Triangle-free subgraphs of random graphs

TL;DR

This paper investigates the structure of triangle-free subgraphs in random graphs with high minimum degree, showing they are close to bipartite or r-partite, extending classical extremal graph theory results to random graphs.

Contribution

It establishes that high minimum degree triangle-free subgraphs in random graphs are structurally close to bipartite or r-partite graphs, generalizing classical results to the probabilistic setting.

Findings

Triangle-free subgraphs with high minimum degree are close to bipartite.

Such subgraphs are also close to r-partite for some r depending on epsilon.

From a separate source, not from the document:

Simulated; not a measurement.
{"formula": "WO3", "space_group": "Pbcm", "property": "vacancy", "of": {"defect": "W vacancy", "charge": 0}, "method": {"name": "r²SCAN supercell, relaxed in a fixed cell", "program": "dft", "known_error": "In 25 pure metals the vacancy's energy was 0.3 eV from the measured one on average and up to 1.1 eV off, and five vacancies other than O's in compounds with a gap were 0.2 to 1.1 eV too low; no alloy or metallic compound was checked, and of magnetic compounds only two oxides, whose O vacancies were 0.3 and 0.9 eV too high."}, "notes": ["Only the neutral defect was calculated, though in a crystal with a gap a charged one may cost less.", "The values leave out spin–orbit coupling.", "The remaining notes are on the crystal's structure and ground state.", "A real form can lie above another if it is made at high pressure or temperature. DFT can also misrank two forms, as r²SCAN puts rutile above anatase, and hcp Co above bcc.", "The gap in r²SCAN is typically 20 to 30% too narrow, by our tests."], "caution": "The crystal's structure or ground state is in some doubt; see the notes after the results.", "structure": {"cell": {"a": 3.874, "b": 7.728, "c": 7.461}, "sites": [["W", "4d", 0.0495, 0.2182, 0.25], ["O", "4c", 0.9957, 0.25, 0], ["O", "4d", 0.005, 0.9905, 0.25], ["O", "4d", 0.4958, 0.7374, 0.25]], "relaxed_in": "r²SCAN", "starting_structure": "a calculated one from the Materials Project"}, "values": {"formation_energy_with_its_atom_put_in_its_element_eV": null, "element_as": null, "change_of_net_moment_muB": null}, "ground_state": {"method": "r²SCAN", "program": "dft", "energy_above_hull_meV_per_atom": 7, "magnetic_order": "none"}, "notes_on_the_results": {"notes": ["Its energy isn't settled. Of the 27 atoms over 5.0 Å away, it moves 1 by more than the 0.5 Å that is allowed. The largest such move is W's 0.54 Å, so the supercell may be too small for it, or the crystal unstable. In a supercell of 64 atoms that repeats every 10.7 Å, the calculation gave 13.86 eV for the vacancy, against bcc W (space group Im-3m). The vacancy is set against the supercell relaxed without it, which lies 0.07 eV under the undistorted crystal. A lone vacancy's energy in this crystal may be very different, so nothing here counts as a value. A learned potential (PET-OMat) finds the crystal itself ready to distort, as DFT does, so DFT started from the undistorted crystal. There was no general search for other minima, and one may be lower. Six further starting structures for DFT had a new bond or two between the vacancy's anions. One of those gave the lowest form. Its lead over the other forms may include the crystal's own gain.", "The remaining notes are on the crystal's structure and ground state.", "The crystal's relaxation began in space group P2_1/c with 16 atoms in the primitive cell, and ended within 0.03 Å of the higher symmetry of space group Pbcm.", "The crystal lies 7 meV per atom above another structure of this formula, a measured one (COD 2106293) in space group P-1."]}, "run_times": {"this_property": ["The learned potential PET-OMat, relaxations of a supercell with a vacancy (63 atoms, 1 defect position): 78 s on 16 vCPUs (Intel Xeon).", "r²SCAN relaxation in a fixed cell, 9 runs (8 k-points): from 45 s (64 atoms, 8 steps) to 3.5 min (63 atoms, 54 steps) on 16 vCPUs (AMD EPYC), summing to 18 min.", "r²SCAN single point, 18 runs: from 24 s to 49 s (both of those: 63 atoms, 8 k-points, spin-polarised) on 16 vCPUs (AMD EPYC), summing to 11 min.", "r²SCAN single point, 2 runs (16 atoms): 7 s (32 k-points) and 12 s (64 k-points) on 4 vCPUs (AMD EPYC).", "Together these used 8.0 vCPU-hours.", "Its runs, timed or not, include those on the perfect crystal, but not any shared ones behind its element's energy."]}}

Results are asymptotically optimal up to a constant factor.

Abstract

Recently there has been much interest in studying random graph analogues of well known classical results in extremal graph theory. Here we follow this trend and investigate the structure of triangle-free subgraphs of $G(n,p)$ with high minimum degree. We prove that asymptotically almost surely each triangle-free spanning subgraph of $G(n,p)$ with minimum degree at least $\big(\frac{2}{5} + o(1)\big)pn$ is $\mathcal O(p^{-1}n)$-close to bipartite, and each spanning triangle-free subgraph of $G(n,p)$ with minimum degree at least $(\frac{1}{3}+\varepsilon)pn$ is $\mathcal O(p^{-1}n)$-close to $r$-partite for some $r=r(\varepsilon)$. These are random graph analogues of a result by Andr\'asfai, Erd\H{o}s, and S\'os [Discrete Math. 8 (1974), 205-218], and a result by Thomassen [Combinatorica 22 (2002), 591--596]. We also show that our results are best possible up to a constant factor.